** Opening TEXT UNDER STUDY block **
Student Foiled in Bid to Ban “Pornography” of Sandman, Persepolis, Y: The Last Man, Fun Home

Persepolis Y The Last Man Gaiman Sandman Bechdel

“Persepolis,” “Y: The Last Man,” “Sandman: The Doll’s House” and “Fun Home” are all critically acclaimed graphic novels.

A student at Crafton Hills College in Yucaipa, California, has failed in her bid to strike four critically-acclaimed graphic novels from the syllabus of an English literature course on graphic novels.

Using an exceptionally broad definition of the term, Tara Shultz, 20, called the works “pornographic,” and added that she was disappointed that the school would assign material containing “pedophilia and … rape jokes and murder and absolutely horrible graphic violence.”

The works that Shultz and her parents found unacceptable are Marjane Satrapi’s Persepolis, Alison Bechdel’s Fun Home, the first volume of Brian K. Vaughan and Pia Guerra’s Y: The Last Man and Neil Gaiman, Mike Dringenberg & Co.’s The Sandman: The Doll’s House.
** Closing TEXT UNDER STUDY block **
ASSIGNMENT -
Using the text under study, answer these three questions.
1. In which California city is Crafton Hills College?
2. How old is Tara Shultz?
3. Which volume of Y: The Last Man did Shultz and her parents find unacceptable?
** Opening PROVIDED DATA block **
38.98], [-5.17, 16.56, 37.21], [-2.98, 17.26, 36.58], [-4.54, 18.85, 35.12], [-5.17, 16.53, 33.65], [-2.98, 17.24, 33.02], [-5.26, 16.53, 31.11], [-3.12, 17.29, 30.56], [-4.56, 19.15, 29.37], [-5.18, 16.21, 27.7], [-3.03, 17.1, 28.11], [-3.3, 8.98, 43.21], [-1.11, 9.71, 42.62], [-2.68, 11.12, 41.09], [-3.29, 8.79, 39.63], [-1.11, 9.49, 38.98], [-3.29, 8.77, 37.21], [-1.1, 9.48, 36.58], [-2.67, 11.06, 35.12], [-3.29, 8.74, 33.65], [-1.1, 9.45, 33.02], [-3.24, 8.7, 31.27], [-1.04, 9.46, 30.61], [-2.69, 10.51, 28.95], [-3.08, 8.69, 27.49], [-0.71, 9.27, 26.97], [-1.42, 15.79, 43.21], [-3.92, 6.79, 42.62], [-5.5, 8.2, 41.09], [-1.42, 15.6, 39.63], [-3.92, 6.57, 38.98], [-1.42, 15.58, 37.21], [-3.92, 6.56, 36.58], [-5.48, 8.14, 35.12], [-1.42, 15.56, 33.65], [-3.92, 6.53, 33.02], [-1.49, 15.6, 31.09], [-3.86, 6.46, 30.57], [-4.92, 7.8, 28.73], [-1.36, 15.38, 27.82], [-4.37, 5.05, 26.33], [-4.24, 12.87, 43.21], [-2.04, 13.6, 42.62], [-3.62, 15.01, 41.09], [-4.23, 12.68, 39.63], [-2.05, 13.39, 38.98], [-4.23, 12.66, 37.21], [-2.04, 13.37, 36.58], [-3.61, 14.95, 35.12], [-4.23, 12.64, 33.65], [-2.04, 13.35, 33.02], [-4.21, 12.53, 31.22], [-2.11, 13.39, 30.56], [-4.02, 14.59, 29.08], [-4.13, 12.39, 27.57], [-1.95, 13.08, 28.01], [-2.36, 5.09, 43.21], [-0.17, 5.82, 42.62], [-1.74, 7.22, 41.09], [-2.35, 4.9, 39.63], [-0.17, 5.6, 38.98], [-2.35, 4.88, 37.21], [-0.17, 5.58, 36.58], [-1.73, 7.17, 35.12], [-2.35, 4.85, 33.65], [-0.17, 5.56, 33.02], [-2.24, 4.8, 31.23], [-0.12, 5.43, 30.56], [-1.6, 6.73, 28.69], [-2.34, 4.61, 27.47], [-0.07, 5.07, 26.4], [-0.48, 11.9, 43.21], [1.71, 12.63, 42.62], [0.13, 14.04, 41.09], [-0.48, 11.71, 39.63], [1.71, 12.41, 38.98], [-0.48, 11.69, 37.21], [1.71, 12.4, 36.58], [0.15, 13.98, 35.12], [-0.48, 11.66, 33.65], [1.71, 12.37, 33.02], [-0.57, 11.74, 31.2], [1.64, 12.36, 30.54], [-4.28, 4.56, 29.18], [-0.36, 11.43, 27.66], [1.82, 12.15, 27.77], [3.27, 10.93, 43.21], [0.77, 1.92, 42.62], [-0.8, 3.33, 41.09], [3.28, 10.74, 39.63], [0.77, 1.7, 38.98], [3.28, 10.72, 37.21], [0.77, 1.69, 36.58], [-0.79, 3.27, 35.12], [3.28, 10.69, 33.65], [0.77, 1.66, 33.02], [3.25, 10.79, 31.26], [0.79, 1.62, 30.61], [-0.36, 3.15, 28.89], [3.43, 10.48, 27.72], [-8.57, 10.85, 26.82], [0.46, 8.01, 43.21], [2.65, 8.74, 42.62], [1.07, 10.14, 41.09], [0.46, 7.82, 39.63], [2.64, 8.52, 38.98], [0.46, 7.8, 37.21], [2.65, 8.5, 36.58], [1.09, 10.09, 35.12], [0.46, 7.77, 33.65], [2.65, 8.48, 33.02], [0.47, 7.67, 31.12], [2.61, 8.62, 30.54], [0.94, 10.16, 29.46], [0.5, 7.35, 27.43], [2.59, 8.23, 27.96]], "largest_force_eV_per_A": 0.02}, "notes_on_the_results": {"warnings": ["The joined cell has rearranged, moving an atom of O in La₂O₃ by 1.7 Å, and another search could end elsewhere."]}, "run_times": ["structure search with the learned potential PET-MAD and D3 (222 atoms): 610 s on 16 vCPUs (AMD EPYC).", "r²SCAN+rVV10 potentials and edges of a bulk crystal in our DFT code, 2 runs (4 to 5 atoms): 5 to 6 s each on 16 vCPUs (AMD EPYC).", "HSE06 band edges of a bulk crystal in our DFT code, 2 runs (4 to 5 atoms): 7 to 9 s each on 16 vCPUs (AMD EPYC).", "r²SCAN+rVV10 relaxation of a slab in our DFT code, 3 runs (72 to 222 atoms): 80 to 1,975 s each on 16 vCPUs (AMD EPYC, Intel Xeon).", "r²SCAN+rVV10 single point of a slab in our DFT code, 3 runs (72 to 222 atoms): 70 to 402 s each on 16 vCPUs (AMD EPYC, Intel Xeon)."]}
** Closing PROVIDED DATA block **
YOUR RESPONSE -
1. Yucaipa.
2. 20.
3. The first volume.